Without a war to resist, Eastman and Kitchin would have been political antagonists. She organized suffrage parades and promoted racial integration; he opposed granting women the vote and bridled at any talk of weakening Jim Crow laws or restoring the franchise to African-Americans anywhere in the South. Eastman, who dreamed about a brave new secular world of equals, may also have squirmed a bit when she heard how Kitchin justified his vote against declaring war: “This nation is the last hope of peace on earth, good will toward men. I am unwilling for my country to…extinguish during the long night of a world-wide war the only remaining star of hope for Christendom.”

Despite their ideological differences, what brought the two groups together was, at base, a conservative cause. Peace advocates agreed with Morris Hillquit, a leading Socialist, that America was mostly “self-sufficient” and had “no national grudges to settle.” All feared the coming of a militarized state that would spy on its citizens and restrict their First Amendment rights.
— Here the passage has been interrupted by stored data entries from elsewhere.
Computed values

With HSEsol, we obtain for K2PbI4 (Cmmm) a formation energy of -1.23 eV atom⁻¹.
Calculations on Nb$_4$SiSeS$_3$ (I4/mcm) with DFT (r2SCAN) yield a cell volume per atom of 32.5 A^3/atom.
Calculations on LuSn$_2$NbO$_6$ (R3) with a fit to the RPA's screening (on r2SCAN's bands) yield an inverse screening length of 1.24 Å⁻¹.
Calculations on HfZrTi$_6$N$_8$ (Fm$\bar{3}$m) with DFT (r2SCAN) yield a calculated band gap E$_g$ of 0.00 eV.
Calculations on MgGa$_3$SnP$_5$ (P1) with an optimally tuned hybrid (PBE-based) yield a tuned fraction of short-range exact exchange of 23.6 % and a spread of the Wannier function used for tuning of 3.04 Å².
Calculations on the AgCd$_2$GaSe$_2$S$_2$ (010) surface (Cm) with DFT (r2SCAN) (remark: on (010), C next to Ga, H to Ga and S) yield an energy barrier for CH$_4$ dissociation from the molecularly adsorbed state (r²SCAN) of 1.79 eV, a DFT-r2SCAN reaction barrier for CH$_4$ dissociation starting from the free molecule and clean surface of 1.66 eV and a CH$_4$ dissociation TS energy (r2SCAN) of 1.66 eV.
With derived from HSE06, and from the study of doping limits (r2SCAN+rVV10, against HSE06's band edges), we obtain for AgCuGa$_2$Te$_2$Se$_2$ (C2) a separation of the n-type and p-type Fermi-level pinning energies of 0.73 eV.
Calculations on LiY7Cu16O32 (P1) with hybrid DFT (HSE06) yield a ρ of 6.00 g/cm³ and an E$_{hull}$ (compound itself excluded from the hull) of 64 meV per atom.
Calculations on LaDyO2Cl2 (P21/m) with r2SCAN+rVV10 yield a cell volume per atom of 18.0 A^3/atom.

They seemed like prophets after the U.S. entered the war, when Wilson and his aides unleashed the most severe bout of political repression in the nation’s history. But most Americans rallied behind the President and the “doughboys” he sent to fight in France.

Just as diverse a coalition of anti-warriors emerged two decades later. During the 1930s, both the radical left and the libertarian right, disillusioned that the world was not “made safe for democracy” by the Great War, campaigned to keep the U.S. neutral if Europe again descended into madness. When World War II did begin, The America First Committee quickly signed up 800,000 members who vowed to keep the nation out of it. The Committee’s leaders included both Norman Thomas, the leading Socialist in the land, and Robert E. Wood, the chairman of Sears Roebuck, a passionate foe of labor and the left.  Of course, “America First” took on quite a different meaning after the Japanese assault on Pearl Harbor, and the Committee was quickly disbanded.
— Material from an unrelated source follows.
Calculated properties

When gaseous Y(OH) (name: hydroxoyttrium) is calculated with ωB97M-V//ωB97X-D3(BJ), the Y 5s share of the orbital emptied by vertical ionization is 88 %, the Y 4d share of the orbital emptied by vertical ionization is 6 %, the share of the orbital emptied by vertical ionization that lies outside the free atoms' occupied shells is 5 % and the root-mean-square radius of the orbital emptied by vertical ionization is 2.2 Å. We ran ωB97M-V//ωB97X-D3(BJ) on gaseous Y(SH)2 (name: bis(sulfanyl)yttrium) and found that its Y 5s share of the orbital emptied by vertical ionization is 57 %, its Y 4d share of the orbital emptied by vertical ionization is 25 %, its share of the orbital emptied by vertical ionization that lies outside the free atoms' occupied shells is 14 % and its root-mean-square radius of the orbital emptied by vertical ionization is 2.0 Å.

The Cold War made it impossible for ideological adversaries to find common ground. By the 1950s, nearly every conservative was more alarmed about the spread of Communism abroad than by the perils of an overweening state at home. As a result, the mass movement which opposed the war in Vietnam was made up almost entirely of liberals and radicals.

But the implosion of the Soviet Union revived a tradition of opposition to wars of choice that again lept the barrier between right and left.  "Interventionism is the incubator of terrorism," claimed Pat Buchanan in 2001. Two years later, he and fellow conservative pundit George Will were as critical of the U.S. invasion of Iraq as were left-wing icons Noam Chomsky and Howard Zinn. When Edward Snowden first began releasing documents purloined from the NSA, he drew sympathy both from Senator Bernie Sanders, who calls himself a democratic socialist, and from Rand Paul, his famously libertarian colleague.
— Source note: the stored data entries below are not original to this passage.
Calculated properties

| formula | case | theory | remark | result |
|---|---|---|---|---|
| H/Si(001)-(2×1) with ε∥ = −3.0% | neutral Ge atom on Si's site, periodic surface cell, 2.22 nm² | rev-vdW-DF2//r2SCAN+rVV10 | r2SCAN+rVV10 missed its lab check | E_seg, 9th → 1st (outermost) layer (negative if favorable) 0.06 eV; E(layer 2) − E(layer 9) -0.02 eV; energy change on moving the atom from the ninth to the third layer, between dimer rows -0.03 eV; E_seg(9→3), site below a dimer row, negative = favourable 0.01 eV; ΔE_seg (L9 → L4, trough site between dimer rows), <0 favourable -0.04 eV; ΔE_seg (L9 → L4, sub-dimer-row site), <0 favourable 0.03 eV |
| clean silicon (001) 2×1 surface under an equibiaxial in-plane strain of −1.5% | neutral Sn atom on Si's site, periodic surface cell, 2.29 nm² | RPBE//r2SCAN+rVV10 | r2SCAN+rVV10 missed its lab check | E_seg, 9th → 1st (outermost) layer (negative if favorable) -1.19 eV; E(layer 2) − E(layer 9) -0.36 eV; energy change on moving the atom from the ninth to the third layer, between dimer rows -0.33 eV; E_seg(9→3), site below a dimer row, negative = favourable -0.19 eV; ΔE_seg (L9 → L4, trough site between dimer rows), <0 favourable -0.25 eV; ΔE_seg (L9 → L4, sub-dimer-row site), <0 favourable 0.07 eV |
| clean Si(001)-2×1 | neutral In atom on Si's site, 2.36 nm² cell | RPBE//r2SCAN+rVV10 | r2SCAN+rVV10 missed its lab check; may include the trapping of the dopant's carrier | E_seg, 9th → 1st (outermost) layer (negative if favorable) -1.61 eV; E(layer 2) − E(layer 9) -0.94 eV; energy change on moving the atom from the ninth to the third layer, between dimer rows -0.49 eV; E_seg(9→3), site below a dimer row, negative = favourable -0.86 eV; ΔE_seg (L9 → L4, trough site between dimer rows), <0 favourable -0.31 eV; ΔE_seg (L9 → L6), <0 favourable -0.07 eV |
| H-covered Si(001)-2×1 | neutral N atom on Si's site, 2.36 nm² cell | r2SCAN+rVV10 | this method missed its lab check; includes a rearrangement of the surface | segregation energy from the ninth atomic layer to the top atomic layer (negative if favourable) -0.78 eV; segregation energy from the ninth atomic layer to the third atomic layer (between the dimer rows) (negative if favourable) 0.28 eV; segregation energy from the ninth atomic layer to the third atomic layer (under a dimer row) (negative if favourable) -0.60 eV; segregation energy from the ninth atomic layer to the fourth atomic layer (between the dimer rows) (negative if favourable) 0.19 eV; segregation energy from the ninth atomic layer to the fourth atomic layer (under a dimer row) (negative if favourable) -0.26 eV; segregation energy from the ninth atomic layer to the sixth atomic layer (negative if favourable) 0.02 eV |
| Br-covered Si(001)-2×1 | neutral As atom on Si's site, 2.36 nm² cell | r2SCAN+rVV10 | this method missed its lab check | E_seg, 9th → 1st (outermost) layer (negative if favorable) 0.53 eV; E(layer 2) − E(layer 9) -0.06 eV; energy change on moving the atom from the ninth to the third layer, between dimer rows 0.11 eV; E_seg(9→3), site below a dimer row, negative = favourable -0.07 eV; ΔE_seg (L9 → L4, trough site between dimer rows), <0 favourable 0.04 eV; ΔE_seg (L9 → L4, sub-dimer-row site), <0 favourable -0.04 eV |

The coalition that tried to stop the United States from fighting in the First World War I thus bequeathed a profound legacy. It sowed an aversion to foreign intervention and, at times, the national security state strong enough to persuade some activists and politicians to temporarily put aside their mistrust of each other’s larger goals.

However, none of those temporary alliances succeeded in preventing the U.S. from going to war, and the current version may fail as well. Polls reveal that Americans are deeply ambivalent about whether and when the mightest military in the world should be used to attack a nation or insurgent force that does not directly threaten the homeland or their fellow citizens. The fact that we “honor the service” of all men and women in uniform while passively opposing the wars they have fought in our name since 2001 reveals a persistent desire for a nation able to employ its might for a virtuous cause. We can never return to the “same old republic,” cherished by Senator Stone and generations of anti-warriors who followed him. Still, that will not stop many Americans from wishing that we could.